'What good is sitting alone in your room, come hear the music play...'
If I had to list my top five musicals, then Cabaret* would be in there. So when I learned that the recent London production was to tour, I also knew that I wanted to see it.
When I saw the casting, however, I was slightly less enthusiastic. Wayne Sleep as the Emcee? Well, he played that part when I last saw a touring production about 20 years ago, and he was very good, but I’m not sure he or I have benefitted much from the passing years. Then I read that Samantha Barks had been cast as Sally Bowles. As the ‘Nancy’ who came third in ‘I’d Do Anything’, she was most remarkable for being very young, for John Barrowman struggling to find any emotion behind the eyes, and a rather unfortunate memory of Barry Humphries being a bit pervy in his ‘admiration’. I’ve always seen Sally as a role for an actress who can sing a bit, rather than a singer who can act a bit, as the point is that she’s really not very good. Judi Dench, who was the original West End Sally, has always seemed to me to be perfect casting. Would Samantha be up to the part?

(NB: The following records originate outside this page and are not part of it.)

In2Bi2Se5 (space group P-3m1), neutral antisite In on the Se sublattice (next to 3 Bi and 3 In), 36-atom cell, μ_i = μ_i(pure element)
functional: r2SCAN+D3(BJ)-ATM
formation enthalpy: 1.62 eV

vacancy-ordered double perovskite cesium zirconium chloride
functional: mTASK
theoretical direct gap E_g,dir: 5.234 eV
expt.: Cs2ZrCl6 (Fm-3m): optical gap 4.77 eV (nanostructure, UV-visible absorption onset)

MgPb4S2Se3 (space group R3m), (11-20) surface, 4.2 Å film
functional: r2SCAN meta-GGA
remark: doubtful: the cells may differ in a second way, such as a distortion that only some of them made, so their differences needn't come from the stated change
γ_surf: 0.20 J/m2

Mg2CuPt11Ga2 (space group Cm), near configuration
functional: PET-OMat-S (machine-learned potential)
pair binding energy (negative = bound): -0.124 eV

YGaAl2 (space group P4/mmm), In substituting for Al, 1 in 16
functional: GGA-PBEsol
energy of substitution: 0.10 eV

Y2ZrIr3 (space group P63/mmc), (10-10) surface, 4.9 Å film
functional: HSEsol
density of states N(E) averaged over approximately E_F ± 0.2 eV: 0.711 states/eV per atom

WMo2Ge3Si3 (space group Cm), substitutional Nb impurity at the Mo site (next to 6 Ge and 4 Si), sublattice concentration 1/6
functional: DFT-LDA
density of states N(E) averaged over approximately E_F ± 0.4 eV: 0.233 states/eV per atom

RbUAuTe3 (space group Cmcm), (110) facet, slab thickness = 8.3 Å
functional: GGA-PBEsol
⟨d_NN⟩: 2.882 Å
height difference between the highest and lowest nuclei in the film: 7.207 Å
shortest interatomic contact: 2.629 Å

layered perovskite distrontium ruthenate (space group I4/mmm), substitutional Na impurity at the Sr site, sublattice concentration 1/10
functional: vdW-DF2
density of states N(E) averaged over approximately E_F ± 0.4 eV: 0.496 states/eV per atom

c-Zr3N4 (space group I-43d)
functional: TM
theoretical largest energy gap near the Fermi level: 0.747 eV
theoretical gap between the highest occupied and lowest unoccupied levels: 0.747 eV
expt.: band gap 1.6 eV (cubic (c-Zr3N4))

MgRuAs (space group P4/nmm), neutral vacant Mg site, 24-atom cell, μ_i = μ_i(pure element)
functional: r2SCAN meta-GGA
formation enthalpy: 0.69 eV

Pb2SeTe (space group C2/m), (010) facet, slab thickness = 11.1 Å
functional: GGA-PBEsol
γ_surf: 0.43 J/m2

KInH (space group R-3m), substitutional Ba impurity at the K site, sublattice concentration 1/8
functional: SCAN
remark: doubtful: it includes the strain energy of another functional's geometry
energy of substitution: -0.29 eV

Zr2Co2Al (space group P4/mbm), (100) facet, slab thickness = 6.9 Å
functional: GGA-PBEsol
theoretical band gap: 0.00 eV

Ba3Ag2Sn2 (space group C2/m), (010) facet, slab thickness = 9.9 Å
functional: AM05
density of states N(E) averaged over approximately E_F ± 0.2 eV: 0.561 states/eV per atom

Cd8SSeTe6 (space group R3m), neutral S-on-Te antisite (site 4 of 6), 48-atom cell, from the pure elements
functional: PET-OMAD-S (machine-learned potential)
formation enthalpy: -0.40 eV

Calculated properties

According to DFT-LDA, H2As2ZrO6 (P-3m1) has an electron effective mass m* of 0.68 mₑ.
At the r²SCAN level, monoclinic Sc4InAlN6 (C2/m, no. 12) shows an electron effective mass m* of 0.43 mₑ.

Sadly no. She did seem too young – her mother would still have had her in school, not let her loose in Berlin! When Sally sings ‘Maybe this time’, it should feel like the song of someone who’s been through the emotional mill and is finally daring to hope again, but it wasn’t there. I feel Sally should break your heart a little with her wilful blindness to what is going on around her, but she didn’t. Instead the emotional heart of the story was the romance between the boarding house keeper Fraulein Schneider and Herr Shultz, the Jewish shop keeper.
It was an odd audience, with very little reaction or response, and they didn’t seem to get the show they were expecting as there was an air of shock at some of the nudity (a lot of which I did feel was gratuitous).
As for the ending, well, it didn’t ‘offend’ me, but I’m not sure if it added anything. You already know what will happen to this society under the Nazis, you don’t need to see it. What I love about the usual ending is that things seem to be contining as they were before, but we know they’re not. Cliff decides to wake up, and leave. Sally stays. That’s all we need to know.
*I still remember John Doyle’s fabulous production at York Theatre Royal back in 1995.
1 Comments:
Interestingly both times I saw this production in London (with different casts) the emotional pull always seemed to be with Fraulein Schneider and Herr Shultz. Some of this was certainly casting, but given you also picked up on it with a third cast I wonder if there was something in the direction also...
I had no issues with the nudity, other than I knew a number of the dancers personally and by the end of the evening felt I knew them even more personally. I did struggle with the final image which made me question any representation of the death camps for theatrical affect.
Nice to read this as you share so many of my thoughts on Cabaret.